By Stephen DravisiBerkshires Staff
WILLIAMSTOWN, Mass. — Neighbors concerned about a proposed subdivision off Summer Street last week raised the specter of a lawsuit against the town and/or Northern Berkshire Habitat for Humanity.
 
"If I'm not mistaken, I think this is kind of a new thing for Williamstown, an affordable housing subdivision of this size that's plunked down in the middle, or the midst of houses in a mature neighborhood," Summer Street resident Christopher Bolton told the Affordable Housing Trust board, reading from a prepared statement, last Wednesday. "I think all of us, the Trust, Habitat, the community, have a vested interest in giving this project the best chance of success that it can have. We all remember subdivisions that have been blocked by neighbors who have become frustrated with the developers and resorted to adversarial legal processes.
 
"But most of us in the neighborhood would welcome this at the right scale if the Trust and Northern Berkshire Habitat would communicate with us and compromise with us and try to address some of our concerns."
 
Bolton and other residents of the neighborhood were invited to speak to the board of the trust, which in 2015 purchased the Summer Street lot along with a parcel at the corner of Cole Avenue and Maple Street with the intent of developing new affordable housing on the vacant lots.
 
Currently, Northern Berkshire Habitat for Humanity, which built two homes at the Cole/Maple property, is developing plans to build up to five single-family homes on the 1.75-acre Summer Street lot.

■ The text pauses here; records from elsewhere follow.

Computed values

[PBEsol] Hg5SeTe4 in R3m, on the lattice of Cd5SeTe4: mean nearest-neighbour (NN) spacing = 2.761 Å, mean distance between the mercury site and the 4 closest atoms = 2.782 Å
[PBE] orthorhombic ordered Ge0.25Si0.75 in Fmm2, no. 42, (100) biaxial strain, ε_∥ = +2%, ε_⊥ = 0: mean nearest-neighbour (NN) spacing = 2.411 Å, d_min(Ge–first shell) = 2.437 Å, first-shell Ge bond distance (max.) = 2.494 Å
[PBEsol] tetragonal ZrGa3 in I4/mmm, no. 139, in the unit cell of TaGa3: mean nearest-neighbour (NN) spacing = 2.671 Å, mean distance between the zirconium site and the 12 closest atoms = 2.802 Å
[PBEsol] orthorhombic NaAuCl2 in Amm2, no. 38, in the unit cell of NaAgCl2: mean nearest-neighbour (NN) spacing = 2.623 Å, mean distance between the gold site and the 5 closest atoms = 2.676 Å
[PBEsol] Ge2TeS2Se, two-dimensional crystal: mean nearest-neighbour (NN) spacing = 2.475 Å, vertical distance between the top and bottom atoms = 3.301 Å, unit-cell edge length a = 3.441 Å, cell length b = 6.243 Å, mean distance between the germanium site and the 6 closest atoms = 2.550 Å
[PBEsol] elpasolite cesium lithium lanthanum chloride in Fm-3m, no. 225, +1.5% shear deformation between [001] and [110]: mean nearest-neighbour (NN) spacing = 2.805 Å, d_min(La–first shell) = 2.741 Å, first-shell La bond distance (max.) = 2.741 Å
[PBEsol] Ti3SnSe8, two-dimensional crystal, biaxial in-plane strain ε = -1%: mean nearest-neighbour (NN) spacing = 2.556 Å, vertical distance between the top and bottom atoms = 3.158 Å, d_min(Ti–first shell) = 2.545 Å, first-shell Ti bond distance (max.) = 2.546 Å
[PBEsol] orthorhombic Pb2Hg2SeSTe2 in Pmm2, no. 25, in the unit cell of Cd2Hg2SeSTe2: mean nearest-neighbour (NN) spacing = 2.632 Å, mean distance between the lead site and the 4 closest atoms = 2.856 Å
[PBEsol] orthorhombic TaW in Cmmm, no. 65, +3% axial strain along [100] at fixed cross-section: mean nearest-neighbour (NN) spacing = 2.797 Å, d_min(W–first shell) = 2.797 Å, first-shell W bond distance (max.) = 2.817 Å
[PBE] cubic potassium trifluoromagnesate in Pm-3m, no. 221, in the unit cell of KMnF3: mean nearest-neighbour (NN) spacing = 2.293 Å, mean distance between the magnesium site and the 6 closest atoms = 2.117 Å
[PBEsol] orthorhombic W2MoSi6 in Fmmm, no. 69, +1.5% axial strain along [001] at fixed cross-section: mean nearest-neighbour (NN) spacing = 2.589 Å, d_min(Mo–first shell) = 2.605 Å, first-shell Mo bond distance (max.) = 2.633 Å
[PBE] hexagonal vanadium(III) nitride in P-6m2, no. 187, in the unit cell of TaN: mean nearest-neighbour (NN) spacing = 2.236 Å, mean distance between the vanadium site and the 6 closest atoms = 2.236 Å
[PBE] trigonal GeSi5 in P3m1, no. 156, (0001) biaxial strain, ε_∥ = +2%, ε_⊥ = 0: mean nearest-neighbour (NN) spacing = 2.409 Å, d_min(Ge–first shell) = 2.434 Å, first-shell Ge bond distance (max.) = 2.460 Å
[PBEsol] rutile SnO2 in P42/mnm, +1.5% uniaxial strain along [100], other dimensions held: mean nearest-neighbour (NN) spacing = 2.072 Å, d_min(O–first shell) = 2.072 Å, first-shell O bond distance (max.) = 2.079 Å
[PBE] ScAsSe2Te, sheet, on the lattice of ScSbSe2Te: mean nearest-neighbour (NN) spacing = 2.780 Å, vertical distance between the top and bottom atoms = 6.366 Å, mean distance between the arsenic site and the 6 closest atoms = 2.812 Å
[r2SCAN] ThPt2 in Fd-3m, on the lattice of ThIr2: mean nearest-neighbour (NN) spacing = 2.870 Å, mean distance between the platinum site and the 6 closest atoms = 2.713 Å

Earlier this month, many of the same would-be neighbors raised objections to the scale of the proposed subdivision and its impact on the neighborhood in front of the Planning Board.
 
The Affordable Housing Trust board heard many of the same arguments at its meeting. It also heard from some voices not heard at the Planning Board session.
 
And the trustees agreed that the developer needs to engage in a three-way conversation with the abutters and the trust, which still owns the land, to develop a plan that is more acceptable to all parties.